Bug #50675
closed[pwl ssd] cache larger than 4G will corrupt itself
0%
Description
Unlike in rwl mode where head and tail pointers are log entry indexes and the number of log entries is limited to a million, in ssd mode head and tail pointers are log entry offsets on media. To accommodate ssd mode, m_first_valid_entry and m_first_free_entry were changed to uint64_t, but GenericLogEntry::log_entry_index remains uint32_t -- and despite its name, it is used to store media offsets in ssd mode. Some local variables in ssd/WriteLog.cc (e.g. initial_first_valid_entry and first_valid_entry in retire_entries()) are also uint32_t, cut and pasted from rwl/WriteLog.cc.
The end result is data corruption, once the log reaches the 4G boundary.
ssd/* and the common bits used by ssd mode need to be audited and new test cases added.
Updated by Ilya Dryomov almost 3 years ago
- Related to Bug #50670: [pwl ssd] head / tail pointer corruption added
Updated by Ilya Dryomov almost 3 years ago
- Status changed from New to In Progress
- Assignee set to Ilya Dryomov
Updated by Kefu Chai almost 3 years ago
- Status changed from In Progress to Fix Under Review
- Pull request ID set to 42046
Updated by Ilya Dryomov almost 3 years ago
- Assignee changed from Ilya Dryomov to CONGMIN YIN
Updated by Ilya Dryomov over 2 years ago
- Has duplicate Bug #52081: rbd persistent SSD cache crash at retire_entries added
Updated by Deepika Upadhyay over 2 years ago
@CONGMIN YIN are the new test cases added for this use case or should we be adding them?

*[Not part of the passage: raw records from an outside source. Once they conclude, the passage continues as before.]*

Compound; System; Theory; Remark; Result
wurtzite ZnO; (0001) film at +3% biaxial strain, uniform polarization reversal through the layered hexagonal structure; RPA@r2SCAN on r2SCAN+rVV10 geometries; not checked against measurements; activation barrier for ferroelectric switching 128.4 meV per formula unit
Ca-doped polar orthorhombic Hf0.5Zr0.5O2 (Pca2₁) with Ca on 3.12% of cation sites and charge-compensating vacancies on 1.56% of O sites; zero stress, one Zr16Hf15CaO63 SQS supercell, coherent switching path through the t-phase; HSE06 on r2SCAN+rVV10 geometries; not checked against measurements; activation barrier for ferroelectric switching 46.1 meV per formula unit
boron-doped wurtzite Ga0.75Sc0.25N (16.7% of cation sites); fully relaxed, one Ga28Sc12B8N48 SQS, uniform switching through the layered hexagonal (P6_3/mmc) structure; r2SCAN+rVV10; not checked against measurements; "activation barrier for ferroelectric switching 236.1 meV per formula unit; total energy change on polarization reversal with the dopant configuration frozen -15.1 meV per formula unit"
indium-doped wurtzite Al0.67Sc0.33N (12.5% of cation sites); no applied stress, one quasirandom Al26Sc16In6N48 supercell, lowest-energy route found for polarity inversion of 48 f.u., path unconstrained; r2SCAN+rVV10; not checked against measurements; activation barrier for ferroelectric switching 76.3 meV per formula unit
wurtzite AlN with Gd on 8.33% of the cation sites; (0001) film at +3% biaxial strain, one quasi-random Al44Gd4N48 cell, lowest unconstrained path found for polarization reversal in 48 formula units; r2SCAN; not checked against measurements; activation barrier for ferroelectric switching 59.5 meV per formula unit
wurtzite AlN with Zn on 25% of the cation sites and Zr on 25% of the cation sites; stress-free, one quasi-random Al24Zn12Zr12N48 cell, uniform polarization reversal through the layered hexagonal structure; HSE06 on r2SCAN+rVV10 geometries; not checked against measurements; activation barrier for ferroelectric switching 118.2 meV per formula unit
polar orthorhombic (Pca21) HfO2 with Ti on 6.25% of the cation sites; stress-free, one quasi-random Hf30Ti2O64 cell, uniform polarization reversal with the polar and spacer layers swapping roles; PBEsol; not checked against measurements; "activation barrier for ferroelectric switching 69.5 meV per formula unit; total energy change on polarization reversal with the dopant configuration frozen 0.0 meV per formula unit; spontaneous polarization Ps (half the switched charge along c) 54.5 μC cm⁻²"
Ba-doped polar orthorhombic HfO2 (Pca2₁) with Ba on 3.12% of cation sites and charge-compensating vacancies on 1.56% of O sites; (111) film, 0% biaxial strain, one Hf31BaO63 SQS, lowest-barrier unconstrained switching path found, 32 f.u.; PBEsol; not checked against measurements; activation barrier for ferroelectric switching 47.1 meV per formula unit
polar orthorhombic (Pca21) Hf0.5Zr0.5O2 with Ge on 6.25% of the cation sites; (001) film at -2% biaxial strain, one quasi-random Hf15Zr15Ge2O64 cell, uniform polarization reversal through the tetragonal structure; HSE06 on r2SCAN+rVV10 geometries; not checked against measurements; activation barrier for ferroelectric switching 36.6 meV per formula unit
vacancy-compensated ZrO2:Y (space group Pca21, 6.25 at.% Y on a cation basis, 1.56% of O sites empty, dopants filling neighboring cation planes ⊥ c in turn); zero stress, Zr30Y2O63 supercell, homogeneous switching via Pbcm with O atoms crossing the cation planes; LDA; not checked against measurements; "activation barrier for ferroelectric switching 143.9 meV per formula unit; total energy change on polarization reversal with the dopant configuration frozen -0.1 meV per formula unit; spontaneous polarization Ps (half the switched charge along c) 72.2 μC cm⁻²"
wurtzite AlN with In on 33.3% of the cation sites; (0001) film at -3% biaxial strain, one quasi-random Al32In16N48 cell, uniform polarization reversal through the layered hexagonal structure; LDA; not checked against measurements; "activation barrier for ferroelectric switching 688.4 meV per formula unit; total energy change on polarization reversal with the dopant configuration frozen -0.2 meV per formula unit; spontaneous polarization Ps (half the switched charge along c) 142.5 μC cm⁻²"
Pb-doped polar orthorhombic HfO2 (Pca2₁) with Pb on 3.12% of cation sites and charge-compensating vacancies on 1.56% of O sites; stress-free, one Hf31PbO63 SQS, homogeneous ferroelectric reversal, oxygen shifting across the cation planes via the Pbcm phase; r2SCAN+rVV10; not checked against measurements; "activation barrier for ferroelectric switching 158.3 meV per formula unit; total energy change on polarization reversal with the dopant configuration frozen 0.0 meV per formula unit; spontaneous polarization Ps (half the switched charge along c) 66.3 μC cm⁻²"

Updated by CONGMIN YIN over 2 years ago
Deepika Upadhyay wrote:
@CONGMIN YIN are the new test cases added for this use case or should we be adding them?

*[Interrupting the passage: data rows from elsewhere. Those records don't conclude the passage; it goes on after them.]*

compound & space group & theory & result & expt. \\
\hline
Cd$_2$Ge$_4$Mn$_3$Re$_3$ & Cmmm, no. 65 & r²SCAN & density 9.696 g/cm³; mean distance to the nearest neighbour 2.582 Å; lattice constant a 5.472 Å; lattice constant b 9.678 Å; lattice constant c 8.012 Å; mean distance from Mn to its 10 nearest neighbours 2.684 Å & - \\
Mg2Y2Rh4Sn3Si & Cm & r²SCAN & density 7.339 g/cm³; mean distance to the nearest neighbour 2.636 Å; lattice constant a 15.85 Å; lattice constant b 4.368 Å; lattice constant c 7.601 Å; β of the conventional cell 118.5 ° & - \\
Au4Ag3CdIn & Cm & r²SCAN & density 13.67 g/cm³; lattice constant b 4.234 Å; lattice constant c 8.745 Å; mean distance from In to its 12 nearest neighbours 2.957 Å; mean distance from Cd to its 12 nearest neighbours 2.942 Å & - \\
CuNi$_2$P$_3$V$_{18}$ & P3, no. 143 & r²SCAN & density 6.639 g/cm³; mean distance to the nearest neighbour 2.360 Å; lattice constant a 6.554 Å; lattice constant c 8.007 Å; mean distance from Ni to its 12 nearest neighbours 2.602 Å; mean distance from Cu to its 12 nearest neighbours 2.647 Å & - \\
LuO$_8$Sb$_2$Y & C2, no. 5 & HSE & density 7.227 g/cm³; mean distance to the nearest neighbour 1.985 Å; lattice constant a 6.904 Å; lattice constant b 10.88 Å; lattice constant c 5.009 Å; β of the conventional cell 129.1 ° & - \\
YRu2BP & Cmcm & r²SCAN & density 7.379 g/cm³; mean distance to the nearest neighbour 2.170 Å; lattice constant a 3.863 Å; lattice constant b 10.98 Å; lattice constant c 7.063 Å; mean distance from B to its 2 nearest neighbours 1.919 Å & - \\
Hf$_9$Nb$_2$O$_3$Ta & P-3m1, no. 164 & r²SCAN & density 12.88 g/cm³; mean distance to the nearest neighbour 2.397 Å; lattice constant a 6.262 Å; lattice constant c 7.675 Å; mean distance from Nb to its 12 nearest neighbours 3.134 Å; mean distance from Ta to its 12 nearest neighbours 3.128 Å & - \\
W$_2$Zr & P6$_3$/mmc, no. 194 & r²SCAN & density 13.71 g/cm³; mean distance to the nearest neighbour 2.822 Å; lattice constant a 5.428 Å; lattice constant c 8.718 Å; mean distance from Zr to its 16 nearest neighbours 3.198 Å & W2Zr (Cu2Mg type, Fd-3m): density 14.31 g/cm³ \\
SeSn$_2$Te$_5$Ti & Cm, no. 8 & rev-vdW-DF2 & density 6.238 g/cm³; mean distance to the nearest neighbour 2.758 Å; lattice constant a 7.245 Å; lattice constant b 12.66 Å; β of the conventional cell 90.67 °; mean distance from Se to its 3 nearest neighbours 2.746 Å & - \\
Ag$_3$Sb & Pmmn, no. 59 & r²SCAN & density 9.506 g/cm³; mean distance to the nearest neighbour 2.954 Å; mean distance from Sb to its 12 nearest neighbours 3.029 Å & Ag3Sb (dyscrasite): density 9.7 g/cm³ \\
GaIn$_2$N$_3$Ti$_9$ & P-3m1, no. 164 & GGA-PBEsol & density 6.099 g/cm³; mean distance to the nearest neighbour 2.228 Å; lattice constant a 5.840 Å; lattice constant c 7.117 Å; mean distance from In to its 12 nearest neighbours 2.927 Å; mean distance from Ga to its 12 nearest neighbours 2.893 Å & - \\
Co$_5$Cu$_{10}$Ni & Amm2, no. 38 & r²SCAN & density 9.049 g/cm³; mean distance to the nearest neighbour 2.435 Å; lattice constant a 4.935 Å; lattice constant b 7.467 Å; lattice constant c 9.848 Å; mean distance from Ni to its 12 nearest neighbours 2.522 Å & - \\
TaMn3Cr2 & Cmmm & GGA-PBEsol & density 10.49 g/cm³; mean distance to the nearest neighbour 2.409 Å; lattice constant a 4.056 Å; lattice constant b 12.13 Å; lattice constant c 2.895 Å; mean distance from Cr to its 8 nearest neighbours 2.472 Å & - \\
MnPb$_2$Zr$_6$ & P-62m, no. 189 & r²SCAN & density 8.499 g/cm³; mean distance to the nearest neighbour 2.863 Å; lattice constant a 8.071 Å; lattice constant c 3.521 Å; mean distance from Pb to its 11 nearest neighbours 3.173 Å & - \\
ordered Zr$_{0.5}$Ti$_{2.5}$Pt$_2$Ni & Pm, no. 6 & GGA-PBEsol & density 11.04 g/cm³; mean distance to the nearest neighbour 2.562 Å; lattice constant a 5.183 Å; lattice constant b 4.234 Å; lattice constant c 8.604 Å; β of the conventional cell 102.0 ° & - \\
Ba2Pb2HfZr3O12 & P-4m2 & HSE & density 7.652 g/cm³; mean distance to the nearest neighbour 2.253 Å; lattice constant a 5.892 Å; lattice constant c 8.333 Å; mean distance from Hf to its 6 nearest neighbours 2.078 Å; mean distance from Zr to its 6 nearest neighbours 2.085 Å & - \\
Cu$_5$NiPtW & I4mm, no. 107 & GGA-PBEsol & density 12.69 g/cm³; mean distance to the nearest neighbour 2.539 Å; lattice constant a 5.273 Å; lattice constant c 14.22 Å; mean distance from Pt to its 12 nearest neighbours 2.604 Å; mean distance from Cu to its 12 nearest neighbours 2.595 Å & - \\
InGaS3 & Cc & r²SCAN & density 3.802 g/cm³; mean distance to the nearest neighbour 2.289 Å; lattice constant a 11.70 Å; lattice constant b 6.742 Å; lattice constant c 7.269 Å; β of the conventional cell 121.2 ° & - \\
Br$_6$GePbSn & P312, no. 149 & r2SCAN+rVV10 & density 4.932 g/cm³; mean distance to the nearest neighbour 2.872 Å; lattice constant a 7.321 Å; lattice constant c 6.368 Å; mean distance from Pb to its 6 nearest neighbours 3.032 Å; mean distance from Sn to its 6 nearest neighbours 2.992 Å & - \\
Be2In4SiGeN8 & Amm2 & HSE & density 6.040 g/cm³; mean distance to the nearest neighbour 1.886 Å; lattice constant a 6.395 Å; lattice constant b 6.391 Å; lattice constant c 9.285 Å; mean distance from Si to its 4 nearest neighbours 1.783 Å & - \\
Co$_4$InPb$_3$Sn$_4$ & Amm2, no. 38 & r²SCAN & density 10.53 g/cm³; mean distance to the nearest neighbour 2.704 Å; lattice constant a 5.538 Å; lattice constant b 9.102 Å; lattice constant c 9.054 Å; mean distance from In to its 4 nearest neighbours 2.760 Å & - \\
As$_4$BiIn$_8$N$_2$Sb & Cm, no. 8 & r²SCAN & density 6.106 g/cm³; mean distance to the nearest neighbour 2.501 Å; lattice constant a 29.23 Å; lattice constant b 4.185 Å; lattice constant c 7.235 Å; β of the conventional cell 104.3 ° & - \\
ordered Sc$_2$Al$_{0.5}$In$_{0.5}$Se & P2/m, no. 10 & r²SCAN & density 4.556 g/cm³; mean distance to the nearest neighbour 2.760 Å; mean distance from In to its 6 nearest neighbours 2.971 Å; mean distance from Al to its 6 nearest neighbours 2.938 Å & - \\
ordered LiCdInTe$_{2.5}$Se$_{0.5}$ & P1, no. 1 & HSE & density 5.029 g/cm³; mean distance to the nearest neighbour 2.688 Å; lattice constant a 7.804 Å; lattice constant b 7.808 Å; lattice constant c 7.846 Å; mean distance from Se to its 4 nearest neighbours 2.561 Å & - \\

Sorry, I didn't notice the message. This problem is Ilya found through observation. After modification, it is obvious that writing test cases for these functions are meaningless, because 32 bits have been changed to 64 bits. Can we change the default size from 1GB to a value greater than 4GB in teuthology test case, such as 8GB. So that similar problems may be found in the teuthology test in the future. If you agree, I will add a commit to modify it.
Updated by Deepika Upadhyay over 2 years ago
we can have a different yaml fragment, having 8GB testing maybe, how much size the cache is actually desired?
rbd/persistent-writeback-cache/4-pool/cache-1GB.yaml and
rbd/persistent-writeback-cache/4-pool/cache-8GB.yaml
Updated by CONGMIN YIN over 2 years ago
The effective_pool_size is 70% configured size. So 8GB is enough.
Updated by Deepika Upadhyay over 2 years ago
pacific backport: https://github.com/ceph/ceph/pull/43918
Updated by Deepika Upadhyay over 2 years ago
- Status changed from Fix Under Review to Pending Backport
Updated by Backport Bot over 2 years ago
- Copied to Backport #53264: pacific: [pwl ssd] cache larger than 4G will corrupt itself added
Updated by Ilya Dryomov about 2 years ago
- Status changed from Pending Backport to Resolved
While running with --resolve-parent, the script "backport-create-issue" noticed that all backports of this issue are in status "Resolved" or "Rejected".